Building Enclosure Requirements. Special requirements apply when constructing a multiunit residential building or converting a multiunit residential building to condominium ownership. Building enclosure design documents must be submitted with any application for a building permit addressing waterproofing, weatherproofing, and other protections of the building from water or moisture intrusion. Further, the building enclosure must be inspected by a qualified building inspector throughout the course of construction to ensure the construction is in compliance with the design documents. No condominium unit may be sold without the required enclosure design documents and inspection report.

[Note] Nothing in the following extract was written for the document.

Calculated properties

We ran r2SCAN on a Ni1 Rh1 V1 Zn1(110) slab [P4mm] (3.8 Å film) and found that its density of states N(E) averaged over approximately EF ± 0.2 eV is 0.926 states/eV per atom. We ran WC on a Ca1 La1 Zn1(100) slab [I4mm] (9.0 Å film) and found that its density of states N(E) averaged over approximately EF ± 0.2 eV is 1.142 states/eV per atom. When the (110) surface of V3Cr [P4/mmm] (8.2 Å film) is calculated with SG4, the density of states N(E) averaged over approximately EF ± 0.2 eV is 1.250 states/eV per atom. We ran r2SCAN on Ca1 Fe1 Ni1 Si2 [I4̄m2] and found that its density of states N(E) averaged over approximately EF ± 0.2 eV is 0.390 states/eV per atom. When a (100) slab of H2 Pd1 Zr2 (about 8 Å thick, with O for the outermost H) is calculated with r2SCAN, the density of states N(E) averaged over approximately EF ± 0.2 eV is 0.497 states/eV per atom. When the (100) surface of CuZn3Ga [Cmcm] (8.6 Å film) is calculated with PBEsol (remark: doubtful), the density of states N(E) averaged over approximately EF ± 0.2 eV is 0.325 states/eV per atom. When a (0001) slab of Co1 Pd1 (about 8 Å thick ({111} on the underlying cubic axes), with Ru for the outermost Pd) is calculated with r2SCAN, the density of states N(E) averaged over approximately EF ± 0.2 eV is 0.975 states/eV per atom, the spin polarization around the Fermi energy is -11.83 % and the maximum local spin moment is 2.055 Bohr magnetons. We ran PBEsol on a (101̄0) slab of Ca2 Rh1 Zn3 (about 9 Å thick (on the ordered crystal's own axes), with Y for the outermost Ca) and found that its density of states N(E) averaged over approximately EF ± 0.2 eV is 0.701 states/eV per atom. We ran r²SCAN+rVV10 on the (11-20) surface of TiVInC [P63mc] (7.6 Å film) and found that its density of states N(E) averaged over approximately EF ± 0.2 eV is 0.615 states/eV per atom. When the (311) surface of W [Pm-3n] (5.9 Å film) is calculated with HSE03, the density of states N(E) averaged over approximately EF ± 0.2 eV is 0.721 states/eV per atom. When an In3 Ti1 Zr4(100) slab [I4/mmm] (6.5 Å film) is calculated with HSE06, the density of states N(E) averaged over approximately EF ± 0.2 eV is 0.897 states/eV per atom. When an Au4 Pt1 Y5(101) slab [P4/mmm] (6.9 Å film) is calculated with HSE06, the density of states N(E) averaged over approximately EF ± 0.2 eV is 0.467 states/eV per atom. We ran HSE12s on a Co4 Ir1 Ni3(112̄0) slab [P3m1] (3.8 Å film) (remark: doubtful: the cells may be in different spin or electronic states, so their differences needn't come from the stated change) and found that its density of states N(E) averaged over approximately EF ± 0.2 eV is 0.172 states/eV per atom, its spin polarization around the Fermi energy is 40.76 % and its maximum local spin moment is 2.460 Bohr magnetons. We ran PBEsol on a Cu2 Ga2 Mg1 Sc1(112̄0) slab [P3̄m1] (6.4 Å film) and found that its density of states N(E) averaged over approximately EF ± 0.2 eV is 0.659 states/eV per atom. When a B1 Ir6 Sc2(111) slab [Fm3̄m] (9.2 Å film) is calculated with r2SCAN, the density of states N(E) averaged over approximately EF ± 0.2 eV is 0.825 states/eV per atom. When the (100) surface of CaMnFeSi2 [I-4m2] (3.8 Å film) is calculated with PBEsol (remark: doubtful), the density of states N(E) averaged over approximately EF ± 0.2 eV is 0.605 states/eV per atom and the spin polarization around the Fermi energy is 8.34 %. We ran r2SCAN on an Ag4 Hf1 Mg5(110) slab [P4/mmm] (8.9 Å film) and found that its density of states N(E) averaged over approximately EF ± 0.2 eV is 0.520 states/eV per atom. We ran LDA on the (100) surface of HfZr2Ga2 [P4/mbm] (10.8 Å film) and found that its density of states N(E) averaged over approximately EF ± 0.2 eV is 1.281 states/eV per atom. When Mo1 Ta1 W2 [Imm2] is calculated with optB86b-vdW, the density of states N(E) averaged over approximately EF ± 0.2 eV is 0.387 states/eV per atom and the average vF is 7.843 10⁵ m/s. When Y2PtAs2 [P63mc] is calculated with HSE06, the density of states N(E) averaged over approximately EF ± 0.2 eV is 0.060 states/eV per atom. We ran HSE06 on an Al4 Co1 Rh1 Ru2(112̄0) slab [R3m] (6.2 Å film) and found that its density of states N(E) averaged over approximately EF ± 0.2 eV is 0.342 states/eV per atom. We ran r2SCAN on Sb2 Si1 Zr6 [P6̄2m] and found that its density of states N(E) averaged over approximately EF ± 0.2 eV is 0.372 states/eV per atom. We ran r2SCAN on the (010) surface of TiPtGe2 [Pmc21] (6.4 Å film) and found that its density of states N(E) averaged over approximately EF ± 0.2 eV is 0.545 states/eV per atom. In experiments on CaMn2Bi2 (trigonal CaAl2Si2-type, P-3m1), the ordered moment is 3.85 μB (for Mn, neutron diffraction). We ran r2SCAN on CaMn2Bi2 [P21/m] (remark: not the ground state) and found that its density of states N(E) averaged over approximately EF ± 0.2 eV is 0.533 states/eV per atom, its spin polarization around the Fermi energy is -15.90 % and its maximum local spin moment is 3.880 Bohr magnetons.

A multiunit residential building is a building with more than two attached dwelling units, but does not include hotels, motels, dormitories, care facilities, floating homes, or buildings with attached dwelling units each on a single platted lot.
Deposits for Purchase. Under Washington Uniform Common Interest Ownership Act, a unit refers to a physical portion of a common interest community designated for separate ownership or occupancy. A common interest community may include a condominium, cooperative, plat community, or miscellaneous community. When a purchaser enters into an agreement to purchase a unit from the declarant of the community, any earnest money deposit or reservation deposit must be placed in escrow. Consistent with other real estate conveyances, the amount of earnest money that may be forfeited for failing to complete a purchase may not exceed 5 percent of the purchase price.

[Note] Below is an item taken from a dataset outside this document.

{"formula": "HgCd₃Te₄ (mercury cadmium telluride)", "sg": "P-43m", "observed": "Cd0.75Hg0.25Te (alloy, F-43m): optical gap 1.15 eV (film, electrodeposited as x = 0.72, annealed at 300 C with Hg loss, optical absorption)", "xc": "HSE06", "computed lowest direct bandgap [eV]": 1.06}
{"formula": "KNa₈Ag₄ intermetallic", "sg": "I4/mmm", "xc": "r2SCAN", "phonon-limited resistivity at room temperature along the most conductive direction (r2SCAN, with any spin-orbit correction) [μΩ-cm]": 4.65}
{"formula": "YHf₃N₄ (yttrium hafnium nitride)", "sg": "R-3m", "case": "(0001) surface", "xc": "r2SCAN", "work function Φ [eV]": 3.60}
{"formula": "Cu₂O (copper oxide)", "sg": "Pn-3m", "case": "temperature: 300", "observed": "thermal conductivity 0.0558 W/(cm K), or 5.58 W/(m K) (299.6 K, 99.96% pure, large single crystal)", "xc": "HSE06", "lattice thermal conductivity along the most conductive direction at room temperature from the Boltzmann transport equation with HSE06 [W m⁻¹ K⁻¹]": 8.06, "isotopically pure mean κ_L at room temperature (HSE06, BTE) [W m⁻¹ K⁻¹]": 8.19, "4-phonon scattering normalised by total scattering for heat-transporting modes at room temperature (phonon Boltzmann equation, HSE06 hybrid DFT) [%]": 22.8, "HSE06 BTE mean free path Λ_50 at 50% thermal conductivity accumulation at room temperature [nm]": 12.9, "aa component of the lattice thermal conductivity tensor at room temperature (phonon Boltzmann equation, DFT-HSE06) [W m⁻¹ K⁻¹]": 8.06, "lattice thermal conductivity κ_b at room temperature from HSE06 BTE calculations [W m⁻¹ K⁻¹]": 8.06}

A multiunit residential building does not include condominiums with ten or fewer units and with no more than two stories. Those condominiums are exempt from the requirement to submit building enclosure design documents and obtain periodic inspections throughout the course of construction.
Deposit funds for the purchase of a unit in a common interest community may be used for the construction costs of the unit if the declarant obtains and maintains a surety bond in favor of the purchase in an amount adequate to cover the amount of the deposit to be withdrawn. The purchase agreement must inform the purchaser that deposit funds may be used for construction costs and the deposit may not exceed 10 percent of the purchase price.